WHAT YOU WILL DO -> Look in the material below for the line holding "r2SCAN meta-GGA gives Pu4MnFe3Si4". Set it down exactly, with each later line up to and including the line holding "BaZrTe$_6$ [No. 38], neutral".

DATASET RECORDS ->

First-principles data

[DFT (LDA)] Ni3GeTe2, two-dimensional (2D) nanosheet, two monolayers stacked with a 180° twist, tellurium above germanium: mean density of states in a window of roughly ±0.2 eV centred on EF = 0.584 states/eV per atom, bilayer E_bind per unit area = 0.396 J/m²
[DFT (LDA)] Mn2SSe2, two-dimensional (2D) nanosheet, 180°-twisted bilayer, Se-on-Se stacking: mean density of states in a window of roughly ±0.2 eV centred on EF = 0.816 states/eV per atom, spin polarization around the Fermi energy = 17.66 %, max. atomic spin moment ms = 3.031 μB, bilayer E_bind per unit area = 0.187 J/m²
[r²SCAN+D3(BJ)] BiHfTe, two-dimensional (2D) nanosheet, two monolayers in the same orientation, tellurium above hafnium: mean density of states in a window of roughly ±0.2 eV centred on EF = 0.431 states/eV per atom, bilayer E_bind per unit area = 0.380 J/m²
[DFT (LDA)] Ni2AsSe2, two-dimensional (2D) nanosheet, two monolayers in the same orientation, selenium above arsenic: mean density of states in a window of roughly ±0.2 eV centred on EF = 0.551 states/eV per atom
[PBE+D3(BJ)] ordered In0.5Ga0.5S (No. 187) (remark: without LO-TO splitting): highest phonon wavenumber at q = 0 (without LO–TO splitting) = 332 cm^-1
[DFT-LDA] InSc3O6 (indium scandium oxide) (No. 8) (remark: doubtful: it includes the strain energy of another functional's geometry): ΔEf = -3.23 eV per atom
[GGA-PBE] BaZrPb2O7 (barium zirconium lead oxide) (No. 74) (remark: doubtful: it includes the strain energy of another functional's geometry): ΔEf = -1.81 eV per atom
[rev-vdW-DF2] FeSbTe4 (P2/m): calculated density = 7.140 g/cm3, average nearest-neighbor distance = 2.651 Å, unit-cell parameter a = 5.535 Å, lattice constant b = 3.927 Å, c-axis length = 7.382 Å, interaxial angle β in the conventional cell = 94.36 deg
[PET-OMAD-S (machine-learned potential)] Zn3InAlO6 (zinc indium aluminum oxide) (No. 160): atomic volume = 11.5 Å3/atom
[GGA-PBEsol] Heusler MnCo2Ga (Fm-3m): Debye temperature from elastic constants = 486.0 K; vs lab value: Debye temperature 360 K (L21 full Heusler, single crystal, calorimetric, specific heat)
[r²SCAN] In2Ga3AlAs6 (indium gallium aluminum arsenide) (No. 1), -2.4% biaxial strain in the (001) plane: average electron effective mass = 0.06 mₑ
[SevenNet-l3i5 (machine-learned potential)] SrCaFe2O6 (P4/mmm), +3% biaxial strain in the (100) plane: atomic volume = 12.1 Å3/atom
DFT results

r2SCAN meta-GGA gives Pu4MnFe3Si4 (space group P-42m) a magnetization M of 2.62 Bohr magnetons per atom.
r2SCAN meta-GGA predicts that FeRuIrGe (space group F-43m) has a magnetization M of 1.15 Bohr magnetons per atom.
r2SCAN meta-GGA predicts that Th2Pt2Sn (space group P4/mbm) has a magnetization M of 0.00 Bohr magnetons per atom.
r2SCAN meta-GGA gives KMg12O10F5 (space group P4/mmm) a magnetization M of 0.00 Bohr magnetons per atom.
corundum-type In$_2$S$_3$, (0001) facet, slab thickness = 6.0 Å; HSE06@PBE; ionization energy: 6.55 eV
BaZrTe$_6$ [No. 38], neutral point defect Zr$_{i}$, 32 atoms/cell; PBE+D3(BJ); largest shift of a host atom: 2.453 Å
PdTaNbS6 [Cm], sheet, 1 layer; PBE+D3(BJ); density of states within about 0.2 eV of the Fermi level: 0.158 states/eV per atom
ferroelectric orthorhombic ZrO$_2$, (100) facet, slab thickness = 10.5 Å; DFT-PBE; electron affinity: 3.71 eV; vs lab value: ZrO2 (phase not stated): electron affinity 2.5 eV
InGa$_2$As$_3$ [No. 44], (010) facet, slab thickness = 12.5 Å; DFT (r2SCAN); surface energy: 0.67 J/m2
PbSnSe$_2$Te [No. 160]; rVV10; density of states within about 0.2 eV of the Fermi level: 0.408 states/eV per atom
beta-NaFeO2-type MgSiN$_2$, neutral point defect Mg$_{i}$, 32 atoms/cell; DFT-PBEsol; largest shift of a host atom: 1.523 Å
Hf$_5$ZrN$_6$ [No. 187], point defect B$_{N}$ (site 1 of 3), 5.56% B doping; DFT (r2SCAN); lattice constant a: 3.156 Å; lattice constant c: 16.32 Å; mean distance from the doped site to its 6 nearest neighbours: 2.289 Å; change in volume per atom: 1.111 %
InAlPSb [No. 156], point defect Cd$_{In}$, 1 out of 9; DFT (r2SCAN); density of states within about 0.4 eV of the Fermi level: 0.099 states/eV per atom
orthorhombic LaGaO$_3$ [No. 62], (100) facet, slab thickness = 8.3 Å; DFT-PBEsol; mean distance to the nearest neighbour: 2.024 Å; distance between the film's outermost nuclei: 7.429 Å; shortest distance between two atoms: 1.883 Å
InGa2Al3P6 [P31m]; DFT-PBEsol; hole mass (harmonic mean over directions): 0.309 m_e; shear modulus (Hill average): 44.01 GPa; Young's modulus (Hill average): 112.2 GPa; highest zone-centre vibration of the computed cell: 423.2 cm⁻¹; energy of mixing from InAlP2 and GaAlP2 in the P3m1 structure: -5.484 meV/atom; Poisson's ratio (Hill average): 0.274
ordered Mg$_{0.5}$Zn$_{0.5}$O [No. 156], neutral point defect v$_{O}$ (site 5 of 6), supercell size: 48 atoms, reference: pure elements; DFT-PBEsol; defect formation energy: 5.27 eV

RESPONSE TO THIS EXERCISE ->
r2SCAN meta-GGA gives Pu4MnFe3Si4 (space group P-42m) a magnetization M of 2.62 Bohr magnetons per atom.
r2SCAN meta-GGA predicts that FeRuIrGe (space group F-43m) has a magnetization M of 1.15 Bohr magnetons per atom.
r2SCAN meta-GGA predicts that Th2Pt2Sn (space group P4/mbm) has a magnetization M of 0.00 Bohr magnetons per atom.
r2SCAN meta-GGA gives KMg12O10F5 (space group P4/mmm) a magnetization M of 0.00 Bohr magnetons per atom.
corundum-type In$_2$S$_3$, (0001) facet, slab thickness = 6.0 Å; HSE06@PBE; ionization energy: 6.55 eV
BaZrTe$_6$ [No. 38], neutral point defect Zr$_{i}$, 32 atoms/cell; PBE+D3(BJ); largest shift of a host atom: 2.453 Å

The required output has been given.